Because while Jackie is the most overtly nihilist at the moment, they’re all giving up hope. Hope went boom with Laura Lee. The expedition before that failed, too. These characters are empty. Literally because they have no food to sustain them. And also philosophically. “Do we care?” Ben responds when Taissa asks if drinking the berry juice is safe. Everyone seems like a hollow shell. So it would be easy then to fill that hole. With something that might not have made sense in their before-lives but with something that offers purpose, order, and rules in their new lives of chaos. It’s the perfect breeding conditions for a cult. Maybe if they can find meaning, they can feel less helpless and more in control. Even if that meaning results in violence.
Under the influence of the shrooms, Ben declares that love is the reason for everything, that love is the solution to everything. He encourages Nat to go to Travis, saying that their love can save them all. And in a way, his words are a premonition. Nat does save Travis from being butchered. Misty overhears Ben’s soliloquy on love and misinterprets it as a confession of his love for her. He finally outright rejects her by shouting that he’s gay.
“Doomcoming” presents two paths. There’s love. There’s the love between Van and Taissa, who not only kiss in front of the whole group for the first time but also have a sex scene in the woods while the others are busy chasing Travis. There’s Ben saying love is the solution. And then there’s the other path, the one that says love doesn’t mean anything, the one Jackie represents in her unattached, free agent mentality. Death seems inevitable. Hope is gone. The characters’ insides are hollow. What’s going to fill the void? Love and peaceful cooperation with each other? Or a different kind of collaboration? A cultish one. One that instills rules that might be animalistic and violent but feels better than the emptiness.

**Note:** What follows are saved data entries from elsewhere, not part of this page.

[PBEsol] SnZn2SeS2 [C2/m], on the lattice of SnNi2SeS2: density of states within about 0.4 eV of the Fermi energy = 0.182 states/eV per atom
[HSE06] ZnNa2SiSe4 [I-4, no. 82], at 2 GPa: ΔV/V0 = -6.778 %
[HSE12s] NiPt4Co4 [I4/mmm, no. 139]: density of states within about 0.2 eV of the Fermi energy = 0.362 states/eV per atom, spin polarisation of the electronic states near the Fermi level = -28.06 %, largest single-site spin moment (m_max) = 2.401 Bohr magnetons
[r2SCAN] Hg2Mg2Sr [I4/mmm, no. 139]: density of states within about 0.2 eV of the Fermi energy = 0.522 states/eV per atom
[PET-MAD-S 1.6 (machine-learned potential)] tungsten diarsenide [Cmc2_1, no. 36] (remark: without LO-TO splitting): maximum zone-center phonon frequency (no LO-TO splitting) = 288 1/cm
[N12] GaRh2Mn [Fm-3m, no. 225], spins parallel: magnetization M = 1.03 μ_B/atom
[HSE06+BSE] HfBaSb2O8 [C2/m, no. 12]: lowest direct exciton binding energy = 1.320 eV, lowest bright exciton energy = 3.086 eV, index of refraction at 589 nm (excitons included) = 1.919
[AM05] SnAg3Pt4 [I4/mmm, no. 139], +2.4% biaxial strain in the (110) plane (remark: doubtful: the k-mesh, or the interpolation on it, may be too coarse): density of states within about 0.2 eV of the Fermi energy = 0.380 states/eV per atom
[SCAN+rVV10] niobium oxide dichloride [C2/m, no. 12]: E_form = -2.13 eV atom⁻¹; vs lab value: NbOCl2 (C2): formation enthalpy -185.1 kcal/mol (298 K)
[r²SCAN+D3(BJ)] W2SSe3 [P3m1, no. 156]: E_form = -0.70 eV atom⁻¹
[PBEsol] SnGe3Pb6 [R3m, no. 160]: density of states within about 0.2 eV of the Fermi energy = 0.246 states/eV per atom
[PBEsol] Hf5ZrS3 [R3]: density of states within about 0.2 eV of the Fermi energy = 0.299 states/eV per atom, Voigt–Reuss–Hill shear modulus = 59.25 GPa, Young's modulus (Voigt–Reuss–Hill average) = 156.1 GPa, C11 = 211.7 GPa, C12 = 90.24 GPa, C13 = 116.1 GPa
[r2SCAN] Al2Ga4PSb5 [P3m1, no. 156]: lattice parameter a = 4.250 Å, c lattice constant = 21.07 Å, theoretical density = 4.901 g/cc, mean nearest-neighbour (NN) spacing = 2.580 Å, distance from antimony to the closest atom in its first coordination shell = 2.623 Å, longest Sb bond length in the first coordination shell = 2.685 Å
[r2SCAN] V2La2B3 [C2/m, no. 12]: d_avg (B site to first-shell neighbours) = 2.094 Å
[PBEsol] VNb2TaO10 [Cm, no. 8], at 4 GPa: hole effective mass mh* harmonically averaged over directions = 1.925 m₀
[LDA] AlCoRuMo [Pmmm, no. 47], on the lattice of TaRuCoAl: orbital moment m_orb of the most strongly magnetic element = 0.063 Bohr magnetons
[PET-OMAD-S (machine-learned potential)] PbTlBr3 [Pm-3m, no. 221] (remark: without LO-TO splitting): maximum zone-center phonon frequency (no LO-TO splitting) = 113 1/cm
[r2SCAN] GaZnCo2Ir2Ti2 [P-4m2, no. 115]: density of states within about 0.2 eV of the Fermi energy = 0.335 states/eV per atom, spin polarisation of the electronic states near the Fermi level = 62.30 %, Voigt–Reuss–Hill shear modulus = 72.90 GPa, Young's modulus (Voigt–Reuss–Hill average) = 195.1 GPa, C11 = 336.2 GPa, C12 = 90.78 GPa
[SevenNet-0 (machine-learned potential)] SnHgCuAgSe4 [Aem2, no. 39]: V/N = 27.6 Å³/atom
[PET-OMat-S (machine-learned potential)] GaNiZr4N2 [P-6m2, no. 187]: Voigt–Reuss–Hill shear modulus = 70.72 GPa, Young's modulus (Voigt–Reuss–Hill average) = 182.7 GPa, C11 = 242.9 GPa, C12 = 101.5 GPa, C13 = 100.1 GPa, C33 = 226.0 GPa
[MEAM (force field)] L12 Ni3Pt [Pm-3m, no. 221], +1% biaxial strain in the (111) plane: V/N = 12.1 Å³/atom
[HSEsol] GaB3N2P2, 2D sheet: calculated energy band gap = 2.53 eV
[r2SCAN] Ga2CaSSe3 [P1, no. 1]: hole effective mass mh* harmonically averaged over directions = 1.077 m₀
[HSE03] Pd6In2B [Fm-3m, no. 225]: density of states within about 0.2 eV of the Fermi energy = 0.319 states/eV per atom
[r²SCAN+D3(BJ)] AlGa7TeSe7 [P3m1, no. 156], +0.5% uniaxial strain along [1-100]: calculated energy band gap = 1.06 eV
[OFR2] Sc3InO [Pm-3m], +0.5% uniaxial strain along [111]: V/N = 17.2 Å³/atom
[HSE06] Pd2LaSbAs [P4/nmm, no. 129]: calculated energy band gap = 0.00 eV
[RPA@r²SCAN] niobium monoxide [I-4m2, no. 119]: E_form = -1.55 eV atom⁻¹; vs lab value: NbO (NaCl type with ordered vacancies, Pm-3m): formation enthalpy -2.1747 eV/atom (single crystal, 298.15 K, emf equilibria)
[optPBE-vdW] ZrRuCoGa [F-43m]: lowest ω_opt(Γ) (< 0 if imaginary) = 180.5 1/cm
[MS-B86bl] Ru2AgCu5 [P3m1]: calculated energy band gap = 0.00 eV
[LDA+SOC] NpAs2 [P4/nmm]: density of states within about 0.2 eV of the Fermi energy = 1.536 states/eV per atom, largest single-site spin moment (m_max) = 2.211 Bohr magnetons, magnitude of the largest atomic orbital magnetic moment = 2.762 Bohr magnetons; vs lab value: ordered moment 1.45 μB (single crystal, for Np, ferromagnetic phase below 18 K, moments along c, neutron diffraction)
[LDA] SnNa2Br4 [Cmmm, no. 65]: E_form = -1.46 eV atom⁻¹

I’ve written briefly on the religious motifs and images in the show, drawing connections between cannibalism and transubstantiation. I’ve touched on Greek mythology, calling Lottie the show’s Cassandra. And now “Doomcoming” is rife with Greek and Roman mythology. Wine, sex, violence, music, ritual. This is a Yellowjackets spin on a bacchanal. I went down a research rabbithole (can you tell how thoroughly this show has taken over my life?!) and came across this paper on representations of “knife-wielding maenads” — female devotees of Dionysus who were frequently depicted in art and on the stage as wild women who danced and drank a lot. Ummm!!! Knife! Wielding! Women! In a FRENZY! Sound familiar? There’s lots in there — and the sources in the footnotes — about sacrifice, fertility, violence, sex. All themes that have snaked their way through Yellowjackets, especially as the seams of reality start to unravel in the woods. I won’t turn this recap into a history lesson, but you’re encouraged to join me down this particular rabbithole as we head into finale week.